Discrete math equivalence classes

Question

Let $A$ be a finite set of size $k$ and $R$ a relation on the power set $P(A)$ defined by $R=\left\{(A,B) : |A|=|B|\right\}$

1. Show that $A$ is an equivalence relation.
2. Let $a \in A$. What is the size of the equivalence class of $\{a\}$?
3. Let $a, b$ be two different elements of $A$. What is the size of the equivalence class of $\{a, b\}$?

I’m having a lot of trouble with this problem. It says the relation is on the power set, but then I’m finding the size of the equivalence class of elements within $A$, and then of $(a,b)$? I’m honestly completely lost and don’t have any base to build off of. I think I’m a bit confused on the concept of the size of equivalence classes in general.

Answer 1

You mean to prove that $R$ is an equivalence relation. There are three criteria that must be followed in order to prove $R$ is an equivalence relation,

1. Reflexive
2. Symmetric
3. Transitive

To get you started, with generic sets $B,C,D \in \mathcal{P}(A)$, see that we always have $$|B| = |B|$$ so $R$ is reflexive. This would mean $(B,B) \in R$ for some $B \subseteq A$

To show it's symmetric, it requires you to show that if $|B| = |C|$, then $|C| = |B|$.

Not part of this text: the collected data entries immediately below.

Relaxed structures: PbO on InSe

In the stack, the two sheets are strained by up to about 3% to share a cell.

The stack (In24O22Pb22Se24), relaxed in r2SCAN+rVV10:
92
Lattice="12.2501 0 0 -3.8721 13.804 0 0 0 25.4272" pbc="T T F"
Se 2.053 1.14 7.006
Se 6.134 1.14 7.007
Se 10.22 1.139 7.008
Se 0.065 4.591 7.007
Se 4.149 4.592 7.005
Se 8.229 4.592 7.007
Se -1.926 8.043 7.007
Se 2.16 8.042 7.007
Se 6.244 8.043 7.007
Se 0.168 11.493 7.008
Se 4.253 11.492 7.008
Se 8.337 11.493 7.007
In 0.008 0.011 8.272
In 4.088 0.011 8.273
In 8.172 0.01 8.272
In 2.104 3.462 8.271
In 6.183 3.462 8.272
In 10.268 3.462 8.271
In 0.113 6.912 8.273
In 4.198 6.912 8.273
In 8.278 6.913 8.273
In -1.878 10.363 8.274
In 2.205 10.362 8.273
In 6.291 10.363 8.273
In 0.007 0.009 11.066
In 4.088 0.008 11.066
In 8.168 0.009 11.061
In 2.104 3.46 11.06
In 6.184 3.46 11.064
In 10.265 3.462 11.056
In 0.112 6.915 11.062
In 4.197 6.914 11.065
In 8.279 6.912 11.068
In -1.877 10.363 11.07
In 2.205 10.364 11.066
In 6.29 10.364 11.07
Se 2.051 1.146 12.336
Se 6.129 1.134 12.333
Se 10.213 1.144 12.319
Se 0.07 4.591 12.316
Se 4.151 4.595 12.334
Se 8.232 4.583 12.331
Se -1.921 8.036 12.342
Se 2.166 8.04 12.333
Se 6.246 8.043 12.343
Se 0.165 11.489 12.343
Se 4.249 11.495 12.336
Se 8.335 11.496 12.345
Pb 10.719 0.793 16.007
Pb 7.026 2.058 15.997
Pb 3.325 3.303 15.995
Pb -0.371 4.562 16.009
Pb 8.192 5.826 15.998
Pb 4.497 7.071 15.991
Pb 0.799 8.329 15.996
Pb 9.362 9.584 15.993
Pb 5.676 10.834 15.994
Pb 1.98 12.093 15.991
Pb -1.715 13.341 15.994
O 0.315 0.168 17.231
O 6.435 0.172 17.201
O 2.741 1.421 17.204
O 8.867 1.424 17.229
O 5.174 2.68 17.222
O 11.298 2.677 17.212
O 1.482 3.935 17.228
O 7.607 3.939 17.206
O 3.913 5.188 17.201
O 10.033 5.192 17.233
O 0.221 6.447 17.209
O 6.343 6.447 17.226
O 2.652 7.7 17.221
O 8.779 7.704 17.207
O -1.043 8.956 17.227
O 5.084 8.953 17.202
O 1.392 10.211 17.202
O 7.518 10.209 17.228
O -2.301 11.463 17.205
O 3.825 11.463 17.222
O 0.133 12.718 17.223
O 6.254 12.715 17.208
Pb 4.589 0.797 18.431
Pb 0.898 2.051 18.435
Pb 9.451 3.308 18.436
Pb 5.759 4.563 18.431
Pb 2.068 5.818 18.432
Pb -1.627 7.075 18.435
Pb 6.931 8.328 18.433
Pb 3.238 9.582 18.43
Pb -0.455 10.837 18.432
Pb 8.104 12.09 18.434
Pb 4.408 13.346 18.432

To show it's transitive, it requires you to show if $|B| = |C|$, and$ |C| = |D|$, then |B| = |D|$

Answer 2

Informally, under this equivalence relation two subsets are equivalent when they have the same size.

Thus, the equivalence class of $\{a\}$ consists of all subsets of $A$ with cardinality/size equal to one. Thus the size of this equivalence class is $k=|A|$.

The equivalence class of $\{a, b\}$ consists of all two element subsets of $A$. Thus the size of this equivalence class is $\binom{k}{2}=\frac{k(k-1)}{2}$.